I couldn't look it up because I ran out of time and had to leave for work. But when I looked it up in an online dictionary (Miriam Webster's), this is what I found:
Definition of STEADFAST
1
a : firmly fixed in place : immovable b : not subject to change steadfast doctrine of original sin — Ellen Glasgow>
2
: firm in belief, determination, or adherence : loyal steadfast>
— stead·fast·ly adverb
— stead·fast·ness \-ˌfas(t)-nəs, -fəs(t)-\ noun
Examples of STEADFAST
- He was steadfast in his support of the governor's policies.
- steadfast supporter of women's rights>
Origin of STEADFAST
Middle English stedefast, from Old English stedefæst, from stede + fæst fixed, fast
Synonyms: constant, dedicated, devoted, devout, down-the-line, fast, good, loyal, pious, staunch (also stanch), faithful, steady, true, true-blue
Antonyms: disloyal, faithless, false, fickle, inconstant, perfidious, recreant, traitorous, treacherous, unfaithful, untrue
Is that amazing, or WHAT???
My goal for this year is for me to be steadfast in living for the Lord. I want to know Him more. I want to love Him even more than I already do. I want to stand firm, fixed and immovable in my faith. I want my faith to grow as a result of staying secure in His word. I want Him to be the One I aim to please.
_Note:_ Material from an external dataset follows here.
Sb$_2$SeTe$_2$ (space group R3m), freestanding sheet, 1 monolayer by HSE06@PBE (remark: doubtful) -> ionisation energy 5.0 eV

I want Him to be the One who's opinion matters most. I want to live my life as an example for non-believers. I want them to see Jesus in me...because let's face it, that may be the only Jesus they ever care to see! I want Him to use me as a vessel for Him to work through and speak through. I want my words, my thoughts, my opinions and (most importantly) my actions to be pleasing to Him.
Sounds simple...but it's not. In order to do this, I have to remember that I have to first deny my self.
"Then he called the crowd to him along with his disciples and said: “Whoever wants to be my disciple must deny themselves and take up their cross and follow me." Mark 8:34
Sound easy? Not to me. It's a daily struggle. I'm okay with admitting it. I am a constant work in progress...which is why my word for 2011 for myself is steadfast.
Another verse that helps me with my daily struggles is this:
Galatians 5:22 "But the Holy Spirit produces this kind of fruit in our lives: love, joy, peace, patience, kindness, goodness, faithfulness, gentleness and self control. There is no law against these things!
Well, I just wanted to give you a tiny glimpse of how I get through my days. I just looked at the clock and have to get going if I want to make it anywhere on time today. Love to all.